The Unsustainable Future Of Fish Farming — On Vivid Display In Turkish Waters

Currently, 60% of Turkey's fish currently comes from cultivation, also known as fish farming, compared to just 10% two decades ago. The short-sightedness of this shift risks eliminating fishing output from both the farms and the open seas along Turkey's 5,200 miles of coastline.

Photograph of two fishermen throwing a net into the Tigris river in Turkey.

Traditional fishermen on the Tigris river, Turkey.

Dûrzan Cîrano/Wikimeidia
İrfan Donat

ISTANBUL — Turkey's annual fish production includes 515,000 tons from cultivation and 335,000 tons came from fishing in open waters. In other words, 60% of Turkey's fish currently comes from cultivation, also known as fish farming.

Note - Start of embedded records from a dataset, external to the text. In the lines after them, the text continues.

First-principles data

## Cs3AgAuI [C2/c]
DFT (r2SCAN) results
mixing energy relative to Cs3Au2I and Cs3Ag2I in the C2/c structure: 0.906 meV/atom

Calculated properties

formula & space group & case & experiment & method & remark & surface energy [J/m2] \\
\hline
Zr5Mo(21-1) slab & C2/m, #12 & - & - & r²SCAN & - & 1.8 \\
iron silicon sulfide (Fe2SiS4) & P-42m, #111 & (311) slab & - & r²SCAN & may be polar & 0.6 \\
silicon dioxide (SiO2) & C2, #5 & (111) slab & SiO2 (phase not stated): mean surface energy 0.307 J/m² (silica) & r²SCAN & may be polar & 2.0 \\
Hf3Au4Sn4(100) slab & I-42m, #121 & - & - & r²SCAN & - & 1.4 \\
lutetium borate (LuBO3) & R-3c, #167 & (10-14) slab & - & r²SCAN & - & 1.2 \\
CsZr4O4(AsO4)3(210) slab & P-42m, #111 & - & - & r²SCAN & may be polar & 0.9 \\
CoIrAl6 & P-6m2 & (11-20) surface, no spin & - & r²SCAN & - & 1.4 \\
chalcopyrite copper aluminum sulfide(101) slab & - & - & - & r²SCAN & - & 0.6 \\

It's a radical shift from just 20 years ago when some 600,000 tons, or 90% of the total output, came from fishing. Now, researchers are warning the current system dominated by fish farming is ultimately unsustainable in the country with 8,333 kilometers (5,177 miles) long.

Professor Mustafa Sarı from the Maritime Studies Faculty of Bandırma 17 Eylül University believes urgent action is needed: “Why were we getting 600,000 tons of fish from the seas in the 2000’s and only 300,000 now? Where did the other 300,000 tons of fish go?”

Professor Sarı is challenging the argument from certain sectors of the industry that cultivation is the more sustainable approach. “Now we are feeding the fish that we cultivate at the farms with the fish that we catch from nature," he explained. "The fish types that we cultivate at the farms are sea bass, sea bram, trout and salmon, which are fed with artificial feed produced at fish-feed factories. All of these fish-feeds must have a significant amount of fish flour and fish oil in them.”

That fish flour and fish oil inevitably must come from the sea. "We have to get them from natural sources. We need to catch 5.7 kilogram of fish from the seas in order to cultivate a sea bream of 1 kg," Sarı said. "Therefore, we are feeding the fish to the fish. We cannot cultivate fish at the farms if the fish in nature becomes extinct. The natural fish need to be protected. The consequences would be severe if the current policy is continued.”